Background: Generally, QSAR modelling requires both model selection and validation since there is no a priori knowledge about the optimal QSAR model. Prediction errors (PE) are frequently used to select and to assess the models under study. Reliable estimation of prediction errors is challenging - especially under model uncertainty - and requires independent test objects. These test objects must not be involved in model building nor in model selection. Double cross-validation, sometimes also termed nested cross-validation, offers an attractive possibility to generate test data and to select QSAR models since it uses the data very efficiently. Nevertheless, there is a controversy in the literature with respect to the reliability of double cross-validation under model uncertainty. Moreover, systematic studies investigating the adequate parameterization of double cross-validation are still missing. Here, the cross-validation design in the inner loop and the influence of the test set size in the outer loop is systematically studied for regression models in combination with variable selection.

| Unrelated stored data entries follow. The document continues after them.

Relaxed structures: MgZn2O3

Biaxial strain was applied to MgZn2O3 in the (001) plane. Positive strain is tensile. The atoms and the rest of the lattice relaxed, so that the only stress is the imposed one.

MgZn2O3 (I-4m2), relaxed in PBEsol+U (VASP):
{"group": "I-4m2", "cell": {"a": 3.197, "c": 13.374}, "sites": [["Mg", "2b", 0, 0, 0.5], ["O", "2c", 0, 0.5, 0.25], ["O", "4f", 0, 0.5, 0.5852], ["Zn", "4e", 0, 0, 0.1679]]}

MgZn2O3 (I-4m2), relaxed in MS1 (VASP):
{"group": "I-4m2", "cell": {"a": 3.259, "c": 13.602}, "sites": [["Mg", "2b", 0, 0, 0.5], ["O", "2c", 0, 0.5, 0.25], ["O", "4f", 0, 0.5, 0.5816], ["Zn", "4e", 0, 0, 0.1663]]}

MgZn2O3 (I-4m2), relaxed in LDA (SIESTA):
{"group": "I-4m2", "cell": {"a": 3.209, "c": 13.291}, "sites": [["Mg", "2b", 0, 0, 0.5], ["O", "2c", 0, 0.5, 0.25], ["O", "4f", 0, 0.5, 0.5834], ["Zn", "4e", 0, 0, 0.1669]]}

MgZn2O3 (I-4m2), -2% biaxial strain in the (001) plane, relaxed in r2SCAN (VASP):
{"group": "I-4m2", "cell": {"a": 3.172, "c": 13.97}, "sites": [["Mg", "2b", 0, 0, 0.5], ["O", "2c", 0, 0.5, 0.25], ["O", "4f", 0, 0.5, 0.5817], ["Zn", "4e", 0, 0, 0.1661]]}

MgZn2O3 (I-4m2), -2% biaxial strain in the (001) plane, relaxed in PBEsol (Quantum ESPRESSO):
{"group": "I-4m2", "cell": {"a": 3.174, "c": 13.922}, "sites": [["Mg", "2b", 0, 0, 0.5], ["O", "2c", 0, 0.5, 0.25], ["O", "4f", 0, 0.5, 0.5824], ["Zn", "4e", 0, 0, 0.1664]]}

MgZn2O3 (I-4m2), -2% biaxial strain in the (001) plane, relaxed in PBEsol+U (VASP):
{"group": "I-4m2", "cell": {"a": 3.133, "c": 13.767}, "sites": [["Mg", "2b", 0, 0, 0.5], ["O", "2c", 0, 0.5, 0.25], ["O", "4f", 0, 0.5, 0.585], ["Zn", "4e", 0, 0, 0.1678]]}

MgZn2O3 (I-4m2), -2% biaxial strain in the (001) plane, relaxed in MS1 (VASP):
{"group": "I-4m2", "cell": {"a": 3.194, "c": 13.988}, "sites": [["Mg", "2b", 0, 0, 0.5], ["O", "2c", 0, 0.5, 0.25], ["O", "4f", 0, 0.5, 0.5816], ["Zn", "4e", 0, 0, 0.1665]]}

MgZn2O3 (I-4m2), -2% biaxial strain in the (001) plane, relaxed in LDA (SIESTA):
{"group": "I-4m2", "cell": {"a": 3.145, "c": 13.723}, "sites": [["Mg", "2b", 0, 0, 0.5], ["O", "2c", 0, 0.5, 0.25], ["O", "4f", 0, 0.5, 0.5832], ["Zn", "4e", 0, 0, 0.1668]]}

MgZn2O3 (I-4m2), -1% biaxial strain in the (001) plane, relaxed in r2SCAN (VASP):
{"group": "I-4m2", "cell": {"a": 3.204, "c": 13.768}, "sites": [["Mg", "2b", 0, 0, 0.5], ["O", "2c", 0, 0.5, 0.25], ["O", "4f", 0, 0.5, 0.5818], ["Zn", "4e", 0, 0, 0.1663]]}

MgZn2O3 (I-4m2), -1% biaxial strain in the (001) plane, relaxed in PBEsol (Quantum ESPRESSO):
{"group": "I-4m2", "cell": {"a": 3.206, "c": 13.719}, "sites": [["Mg", "2b", 0, 0, 0.5], ["O", "2c", 0, 0.5, 0.25], ["O", "4f", 0, 0.5, 0.5825], ["Zn", "4e", 0, 0, 0.1664]]}

MgZn2O3 (I-4m2), -1% biaxial strain in the (001) plane, relaxed in PBEsol+U (VASP):
{"group": "I-4m2", "cell": {"a": 3.165, "c": 13.575}, "sites": [["Mg", "2b", 0, 0, 0.5], ["O", "2c", 0, 0.5, 0.25], ["O", "4f", 0, 0.5, 0.5851], ["Zn", "4e", 0, 0, 0.1678]]}

MgZn2O3 (I-4m2), -1% biaxial strain in the (001) plane, relaxed in MS1 (VASP):
{"group": "I-4m2", "cell": {"a": 3.227, "c": 13.805}, "sites": [["Mg", "2b", 0, 0, 0.5], ["O", "2c", 0, 0.5, 0.25], ["O", "4f", 0, 0.5, 0.5816], ["Zn", "4e", 0, 0, 0.1662]]}

MgZn2O3 (I-4m2), -1% biaxial strain in the (001) plane, relaxed in LDA (SIESTA):
{"group": "I-4m2", "cell": {"a": 3.177, "c": 13.509}, "sites": [["Mg", "2b", 0, 0, 0.5], ["O", "2c", 0, 0.5, 0.25], ["O", "4f", 0, 0.5, 0.5833], ["Zn", "4e", 0, 0, 0.1669]]}

MgZn2O3 (I-4m2), +1% biaxial strain in the (001) plane, relaxed in r2SCAN (VASP):
{"group": "I-4m2", "cell": {"a": 3.269, "c": 13.342}, "sites": [["Mg", "2b", 0, 0, 0.5], ["O", "2c", 0, 0.5, 0.25], ["O", "4f", 0, 0.5, 0.5818], ["Zn", "4e", 0, 0, 0.1661]]}

MgZn2O3 (I-4m2), +1% biaxial strain in the (001) plane, relaxed in PBEsol (Quantum ESPRESSO):
{"group": "I-4m2", "cell": {"a": 3.271, "c": 13.29}, "sites": [["Mg", "2b", 0, 0, 0.5], ["O", "2c", 0, 0.5, 0.25], ["O", "4f", 0, 0.5, 0.5826], ["Zn", "4e", 0, 0, 0.1664]]}

MgZn2O3 (I-4m2), +1% biaxial strain in the (001) plane, relaxed in PBEsol+U (VASP):
{"group": "I-4m2", "cell": {"a": 3.229, "c": 13.164}, "sites": [["Mg", "2b", 0, 0, 0.5], ["O", "2c", 0, 0.5, 0.25], ["O", "4f", 0, 0.5, 0.5853], ["Zn", "4e", 0, 0, 0.1679]]}

MgZn2O3 (I-4m2), +1% biaxial strain in the (001) plane, relaxed in MS1 (VASP):
{"group": "I-4m2", "cell": {"a": 3.292, "c": 13.381}, "sites": [["Mg", "2b", 0, 0, 0.5], ["O", "2c", 0, 0.5, 0.25], ["O", "4f", 0, 0.5, 0.5816], ["Zn", "4e", 0, 0, 0.1661]]}

MgZn2O3 (I-4m2), +1% biaxial strain in the (001) plane, relaxed in LDA (SIESTA):
{"group": "I-4m2", "cell": {"a": 3.241, "c": 13.062}, "sites": [["Mg", "2b", 0, 0, 0.5], ["O", "2c", 0, 0.5, 0.25], ["O", "4f", 0, 0.5, 0.5835], ["Zn", "4e", 0, 0, 0.167]]}

MgZn2O3 (I-4m2), +2% biaxial strain in the (001) plane, relaxed in r2SCAN (VASP):
{"group": "I-4m2", "cell": {"a": 3.301, "c": 13.112}, "sites": [["Mg", "2b", 0, 0, 0.5], ["O", "2c", 0, 0.5, 0.25], ["O", "4f", 0, 0.5, 0.5818], ["Zn", "4e", 0, 0, 0.1662]]}

MgZn2O3 (I-4m2), +2% biaxial strain in the (001) plane, relaxed in PBEsol (Quantum ESPRESSO):
{"group": "I-4m2", "cell": {"a": 3.303, "c": 13.063}, "sites": [["Mg", "2b", 0, 0, 0.5], ["O", "2c", 0, 0.5, 0.25], ["O", "4f", 0, 0.5, 0.5826], ["Zn", "4e", 0, 0, 0.1664]]}

MgZn2O3 (I-4m2), +2% biaxial strain in the (001) plane, relaxed in PBEsol+U (VASP):
{"group": "I-4m2", "cell": {"a": 3.261, "c": 12.944}, "sites": [["Mg", "2b", 0, 0, 0.5], ["O", "2c", 0, 0.5, 0.25], ["O", "4f", 0, 0.5, 0.5854], ["Zn", "4e", 0, 0, 0.168]]}

MgZn2O3 (I-4m2), +2% biaxial strain in the (001) plane, relaxed in MS1 (VASP):
{"group": "I-4m2", "cell": {"a": 3.324, "c": 13.14}, "sites": [["Mg", "2b", 0, 0, 0.5], ["O", "2c", 0, 0.5, 0.25], ["O", "4f", 0, 0.5, 0.5814], ["Zn", "4e", 0, 0, 0.166]]}

MgZn2O3 (I-4m2), +2% biaxial strain in the (001) plane, relaxed in LDA (SIESTA):
{"group": "I-4m2", "cell": {"a": 3.273, "c": 12.827}, "sites": [["Mg", "2b", 0, 0, 0.5], ["O", "2c", 0, 0.5, 0.25], ["O", "4f", 0, 0.5, 0.5836], ["Zn", "4e", 0, 0, 0.167]]}

MgZn2O3 (I-4m2), +2% biaxial strain in the (001) plane, other dimensions held, relaxed in r2SCAN (VASP):
{"group": "I-4m2", "cell": {"a": 3.301, "c": 13.558}, "sites": [["Mg", "2b", 0, 0, 0.5], ["O", "2c", 0, 0.5, 0.25], ["O", "4f", 0, 0.5, 0.582], ["Zn", "4e", 0, 0, 0.1663]]}

MgZn2O3 (I-4m2), +2% biaxial strain in the (001) plane, other dimensions held, relaxed in PBEsol (Quantum ESPRESSO):
{"group": "I-4m2", "cell": {"a": 3.303, "c": 13.509}, "sites": [["Mg", "2b", 0, 0, 0.5], ["O", "2c", 0, 0.5, 0.25], ["O", "4f", 0, 0.5, 0.5828], ["Zn", "4e", 0, 0, 0.1666]]}

MgZn2O3 (I-4m2), +2% biaxial strain in the (001) plane, other dimensions held, relaxed in PBEsol+U (VASP):
{"group": "I-4m2", "cell": {"a": 3.261, "c": 13.371}, "sites": [["Mg", "2b", 0, 0, 0.5], ["O", "2c", 0, 0.5, 0.25], ["O", "4f", 0, 0.5, 0.5854], ["Zn", "4e", 0, 0, 0.1681]]}

MgZn2O3 (I-4m2), +2% biaxial strain in the (001) plane, other dimensions held, relaxed in MS1 (VASP):
{"group": "I-4m2", "cell": {"a": 3.324, "c": 13.602}, "sites": [["Mg", "2b", 0, 0, 0.5], ["O", "2c", 0, 0.5, 0.25], ["O", "4f", 0, 0.5, 0.5815], ["Zn", "4e", 0, 0, 0.1659]]}

MgZn2O3 (I-4m2), +2% biaxial strain in the (001) plane, other dimensions held, relaxed in LDA (SIESTA):
{"group": "I-4m2", "cell": {"a": 3.273, "c": 13.291}, "sites": [["Mg", "2b", 0, 0, 0.5], ["O", "2c", 0, 0.5, 0.25], ["O", "4f", 0, 0.5, 0.5838], ["Zn", "4e", 0, 0, 0.1672]]}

Methods: Simulated and real data are analysed with double cross-validation to identify important factors for the resulting model quality. For the simulated data, a bias-variance decomposition is provided.
Results: The prediction errors of QSAR/QSPR regression models in combination with variable selection depend to a large degree on the parameterization of double cross-validation. While the parameters for the inner loop of double cross-validation mainly influence bias and variance of the resulting models, the parameters for the outer loop mainly influence the variability of the resulting prediction error estimate.
Conclusions: Double cross-validation reliably and unbiasedly estimates prediction errors under model uncertainty for regression models. As compared to a single test set, double cross-validation provided a more realistic picture of model quality and should be preferred over a single test set.
Keywords: Cross-validation; Double cross-validation; External validation; Internal validation; Prediction error; Regression.